Array of magnets around a sphere

[intervoxel]

An array of N magnets which can turn freely about their centers in any direction in 3d space is distributed uniformly around a spherical surface (their centers). What is the configuration of equilibrium of the system after some time? (minimum energy)

Do you know of any work showing that?

Thanks.

 

[j824h]

How much 'uniformly' do you mean? You know, N discrete magnets cannot be in a uniform distribution.

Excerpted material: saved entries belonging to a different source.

Calculated properties

When the Tl_In defect (site 1 of 2) in rhombohedral InSnSb (R3m) (sublattice concentration 1/8) is calculated with r2SCAN+SOC, the DOS near E_F (about ±0.4 eV) is 0.393 states/eV per atom.
We ran DFT-PBEsol on the Ag_Pt defect in orthorhombic Pt2Cu5Ge (Pbam) (sublattice concentration 1/8) and found that its DOS near E_F (about ±0.4 eV) is 0.335 states/eV per atom.
When hexagonal YRh4Ga6 (P-6m2) is calculated with r2SCAN+SOC, the DOS near E_F (about ±0.4 eV) is 0.378 states/eV per atom.
When a vanadium substitutional on Ti in cubic Ti2Ir6B (Fm-3m) (sublattice concentration 1/8) is calculated with DFT (r2SCAN), the DOS near E_F (about ±0.4 eV) is 0.456 states/eV per atom.
When the Sb_Ge defect (site 3 of 5) in monoclinic Ge5Si2C (Pm) (sublattice concentration 1/20) is calculated with hybrid DFT (HSE06), the DOS near E_F (about ±0.4 eV) is 0.069 states/eV per atom.
When orthorhombic In4NAs3 (Amm2) is calculated with WC, the DOS near E_F (about ±0.4 eV) is 0.183 states/eV per atom.
We ran HSE12s on In substituting for Zn in LaAu2Zn2 (I4/mmm) (1 in 10) and found that its DOS near E_F (about ±0.4 eV) is 0.471 states/eV per atom.
We ran DFT-PBEsol on the neutral Ni_Ga defect (4-fold site) in tetragonal La2Ni4InGa3 (P-4m2) (supercell of 30 atoms) and found that its DOS near E_F (about ±0.4 eV) is 0.774 states/eV per atom.
We ran BEEF-vdW on LaAgCuZn3 (P-6m2) and found that its DOS near E_F (about ±0.4 eV) is 0.503 states/eV per atom.
When the Tl_In defect (site 2 of 2) in hexagonal Zr3In (P6_3/mmc) (sublattice concentration 1/8) is calculated with r2SCAN+SOC, the DOS near E_F (about ±0.4 eV) is 0.892 states/eV per atom.
We ran DFT (r2SCAN) on Pb substituting for Mg in Mg2PdAu6 (C2/m) (1 in 8) and found that its DOS near E_F (about ±0.4 eV) is 0.280 states/eV per atom.
When the Pb_Si defect in tetragonal ScAl2Si (I-4m2) (dopant: Pb, 20%) is calculated with mBEEF, the DOS near E_F (about ±0.4 eV) is 0.352 states/eV per atom.
We ran DFT (r2SCAN) on monoclinic MgHgCu8P4 (C2/m) (remark: doubtful: the cells may differ in a second way, such as a distortion that only some of them made, so their differences needn't come from the stated change) and found that its DOS near E_F (about ±0.4 eV) is 0.221 states/eV per atom.
We ran DFT (LDA) on a neutral S interstitial in Zr4SnS8 (R-3m) (26-atom cell) and found that its DOS near E_F (about ±0.4 eV) is 0.392 states/eV per atom.
We ran HSEsol on a neutral Sr interstitial in SrCa2YPd (P4/mmm) (30-atom cell) and found that its DOS near E_F (about ±0.4 eV) is 0.824 states/eV per atom.
We ran r2SCAN+D3(BJ) on the neutral Mg_Ca defect in tetragonal Ca2MgZn4Ge3 (P-4m2) (supercell of 30 atoms) and found that its DOS near E_F (about ±0.4 eV) is 0.197 states/eV per atom.
When a neutral As-on-Ni antisite in Nb4NiAs (P4/mcc) (24-atom cell) is calculated with hybrid DFT (HSE06), the DOS near E_F (about ±0.4 eV) is 0.577 states/eV per atom.
We ran hybrid DFT (HSE06) on a neutral Nb vacancy in NbWMo2 (Fm-3m) (32-atom cell) and found that its DOS near E_F (about ±0.4 eV) is 0.506 states/eV per atom.
When the neutral Zn_Cu defect in hexagonal Mg2Cu3Zn (P6_3/mmc) (supercell of 36 atoms) is calculated with r2SCAN+D4, the DOS near E_F (about ±0.4 eV) is 0.317 states/eV per atom.
We ran DFT (r2SCAN) on a vanadium substitutional on Mo in hexagonal Mo2CSi (P-6m2) (sublattice concentration 1/18) and found that its DOS near E_F (about ±0.4 eV) is 0.507 states/eV per atom.
When Co substituting for Ir in Y3Ir2Pd (Cmmm) (25% Co) is calculated with DFT (r2SCAN), the DOS near E_F (about ±0.4 eV) is 0.463 states/eV per atom and the spin polarization P close to the Fermi level is 0.54 %.
When the neutral Va_V defect in rhombohedral V2Mo2Al3 (R-3m) (supercell of 28 atoms) is calculated with DFT-PBEsol, the DOS near E_F (about ±0.4 eV) is 0.612 states/eV per atom.
When the neutral Ir_Zn defect in cubic Ir7Zn (Fm-3m) (supercell of 32 atoms) is calculated with DFT-PBEsol (remark: doubtful), the DOS near E_F (about ±0.4 eV) is 0.854 states/eV per atom.
When hexagonal Ag3In (P6_3/mmc) is calculated with DFT (r2SCAN) (remark: doubtful), the DOS near E_F (about ±0.4 eV) is 0.308 states/eV per atom.
When Cr substituting for V in VNi7 (Fm-3m) (1 in 4) is calculated with DFT-PBEsol, the DOS near E_F (about ±0.4 eV) is 1.485 states/eV per atom, the spin polarization P close to the Fermi level is -11.61 %, the net spin magnetization integrated over the cell is 7.96 μ_B and the maximum atom-resolved spin moment is 1.854 μ_B.
When orthorhombic TiCu2Ni3 (Imm2) is calculated with r2SCAN+rVV10, the DOS near E_F (about ±0.4 eV) is 0.694 states/eV per atom and the TiCu5–TiNi5 mixing energy (F-43m endmembers as reference) is 6.267 meV per atom.
We ran optB86b-vdW on the Ta_Hf defect in tetragonal HfCoAl2 (P4/mmm) (sublattice concentration 1/8) and found that its DOS near E_F (about ±0.4 eV) is 0.631 states/eV per atom, its spin polarization P close to the Fermi level is -2.68 % and its maximum atom-resolved spin moment is 0.398 μ_B.
When tetragonal NbCo3Al2 (P4/mmm) is calculated with WC, the DOS near E_F (about ±0.4 eV) is 0.624 states/eV per atom.
When MnRu3Ir2 (P2/m) is calculated with DFT-PBEsol, the DOS near E_F (about ±0.4 eV) is 1.014 states/eV per atom, the spin polarization P close to the Fermi level is 2.19 %, the maximum atom-resolved spin moment is 1.653 μ_B and the MnIr5–MnRu5 mixing energy (P2/m endmembers as reference) is -41.11 meV per atom.
We ran DFT (LDA) on a neutral Kr interstitial in Ir2Al3 (P-3m1) (45-atom cell) and found that its DOS near E_F (about ±0.4 eV) is 0.382 states/eV per atom.
When a neutral Se vacancy in Sc5Se4 (I4/m) (27-atom cell) is calculated with hybrid DFT (HSE06), the DOS near E_F (about ±0.4 eV) is 0.688 states/eV per atom.
We ran DFT (r2SCAN) on Cd substituting for Pd (site 1 of 2) in D022 NbPd3 (I4/mmm) (1 in 27) and found that its DOS near E_F (about ±0.4 eV) is 0.494 states/eV per atom.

What are the exact locations of the magnets? To get quantitative result, we need more specific information than just that they are on a sphere. I think I can get some numerical solutions once I have an idea about the initial conditions.

 

[CWatters]

It's not possible to make a spherical magnet with one pole inside and the other outside. If you try you won't get the result you might hope for.

 

[Brinx]

This post refers to simulation software that can be used to study the Ising model on curved surfaces:

https://www.physicsforums.com/showthread.php?t=409671

This work treats 'sphere-like' lattices, such as a pillow-shaped one and a cube projected onto a sphere:

http://arxiv.org/pdf/hep-lat/9602025.pdf

Is this the kind of work you are looking for?

 

[intervoxel]

How much 'uniformly' do you mean? You know, N discrete magnets cannot be in a uniform distribution.

What are the exact locations of the magnets? To get quantitative result, we need more specific information than just that they are on a sphere. I think I can get some numerical solutions once I have an idea about the initial conditions.

Thanks for your reply, j824h. I was thinking of points belonging to a cubic lattice nearest to a spherical surface of integer radius.